Camera Lens News Camera Lens News
Camera Lens News No. 3
Winter 1997/98
Production of Carl Zeiss cine lenses drastically up over last year

Cine Lenses are a very particular breed of optics. The image they produce on film is less than one inch wide (in the case of feature films, that are usually shot on 35 mm stock) but will later be projected onto screens up to 30 feet wide. So, enlarging ratios in the region of 500x are not unusual. Very high demands of imaging performance are placed on film stock and lenses alike.

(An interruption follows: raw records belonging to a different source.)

Calculated properties

trigonal Hf6N2O (P-31m) | r2SCAN | Wulff shape elongation 1.09 | equilibrium morphology flatness 1 | relative area of the most exposed facet family in the Wulff construction 50 % | Wulff-averaged surface energy 1.94 J/m² | formation energy of a 5 nm nanoparticle -1.279 eV/atom | sphericity of the Wulff shape 0.94
orthorhombic zirconium pentatelluride (Cmcm) | r2SCAN+rVV10 | Wulff shape elongation 1.51 | equilibrium morphology flatness 2.71 | relative area of the most exposed facet family in the Wulff construction 47 % | Wulff-averaged surface energy 0.28 J/m² | formation energy of a 5 nm nanoparticle -0.478 eV/atom | sphericity of the Wulff shape 0.74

Simulation summary

Task: estimate the PBE result for a neutral B interstitial defect (B(i)) in orthorhombic PtPdSi2 in #26 (32-atom cell).
Answer: density of states within about 0.4 eV of the Fermi level 0.288 states/eV per atom

Q: What does PBE give for a neutral Cu vacancy (VCu) in B2 PdCu in #221 (32-atom cell) (remark: doubtful)?
A: The density of states within about 0.4 eV of the Fermi level is 0.731 states/eV per atom.

Q: What does rev-vdW-DF2 give for a Ni-on-Li substitution (NiLi) (3-fold site) in hexagonal LiCaSn in #187 (1 in 12)?
A: The density of states within about 0.4 eV of the Fermi level is 0.510 states/eV per atom.

Q: What does GFN1-xTB (tight binding) give for a neutral C vacancy (site 4 of 4) in GeSi9C4 in Cm (42-atom cell)?
A: The density of states within about 0.4 eV of the Fermi level is 0.180 states/eV per atom.

Q: What does PBEsol give for a neutral N interstitial defect (N(i)) in tetragonal TaAl in #123 (32-atom cell)?
A: The density of states within about 0.4 eV of the Fermi level is 0.475 states/eV per atom.

Task: estimate the rev-vdW-DF2 result for a neutral Nb vacancy (VNb) in hexagonal NbMoSe2Te2 in #187 (24-atom cell).
Answer: density of states within about 0.4 eV of the Fermi level 0.478 states/eV per atom

Task: estimate the WC result for a Zn-on-Pt substitution (ZnPt) in orthorhombic PtAgCuIn in #47 (25% Zn) (remark: doubtful: the k-mesh, or the interpolation on it, may be too coarse).
Answer: density of states within about 0.4 eV of the Fermi level 0.332 states/eV per atom

Q: What does rev-vdW-DF2 give for a neutral Nb vacancy (VNb) in hexagonal NbMoTe4 in #187 (24-atom cell)?
A: The density of states within about 0.4 eV of the Fermi level is 0.376 states/eV per atom.

Task: estimate the LDA result for orthorhombic AuPTeI in #26.
Answer: density of states within about 0.4 eV of the Fermi level 0.425 states/eV per atom

Task: estimate the PBE result for a neutral Si vacancy (VSi) (next to 3 Co, 1 Ni and 6 Si) in trigonal Co2NiSi6 in #164 (36-atom cell).
Answer: density of states within about 0.4 eV of the Fermi level 0.310 states/eV per atom

Q: What does PBEsol give for a Sb-on-Sn substitution (SbSn) (next to 3 Au, 2 Pd and 2 Sn) in monoclinic InPdAu3Sn3 in #6 (8.33% Sb) (remark: doubtful: the cells may differ in a second way, such as a distortion that only some of them made, so their differences needn't come from the stated change)?
A: The density of states within about 0.4 eV of the Fermi level is 0.365 states/eV per atom.

Task: estimate the PBE result for a neutral Ge vacancy (VGe) (next to 1 Ge and 3 Si) in trigonal Sn3Ge2Si in #156 (24-atom cell).
Answer: density of states within about 0.4 eV of the Fermi level 0.292 states/eV per atom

First-principles data

| crystal | symmetry | theory | ΔE_f [eV atom⁻¹] |
|---|---|---|---|
| ZnBeS2 | R3m | HSE06+D3 | -1.03 |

Simulation summary

| Crystal | Symmetry | System | Method | Result |
|---|---|---|---|---|
| L10 PtFe | P4/mmm | (110) surface, 9.5 Å film | MACE-MPA-0 (machine-learned potential) | surface energy 2.05 J/m² |
| ordered Sn₀.₂Si₀.₈C | #160 | N replacing C (NC) (site 3 of 5), 5% N substitution | PBEsol | lattice constant a 3.173 Å; lattice constant c 38.99 Å; mean distance from the doped site to its 4 nearest neighbours 1.950 Å; change in volume per atom -0.585 % |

Different from professional still photography, where focusing is normally done on a ground glass or focusing screen with special focusing aids like split field inicator or micro-prism arrays, focusing in motion picture production is not performed visually, even though cameras with reflex viewfinders are industry standard, but by using individually calibrated scales on the lenses. Providing those scales with the lens barrels is a quite demanding task both from a series production and logistics point of view.

Due to their stunning sharpness combined with extreme speed of up to T 1.3 Carl Zeiss lenses have been the premium choice for the motion picture industry’s most demanding directors of photography. However, these lenses had been in short supply.

Now, with reengineered logistics and after sizable investment, Carl Zeiss has overcome a bottleneck that, in the past, severely limited the production of cine lenses. Monthly lens shipment figures to Carl Zeiss’s partner in the motion picture business, Arnold & Richter (ARRI) in Munich, have recently gone up by more than 30% over last year’s numbers, giving ARRI’s sales a significant boost.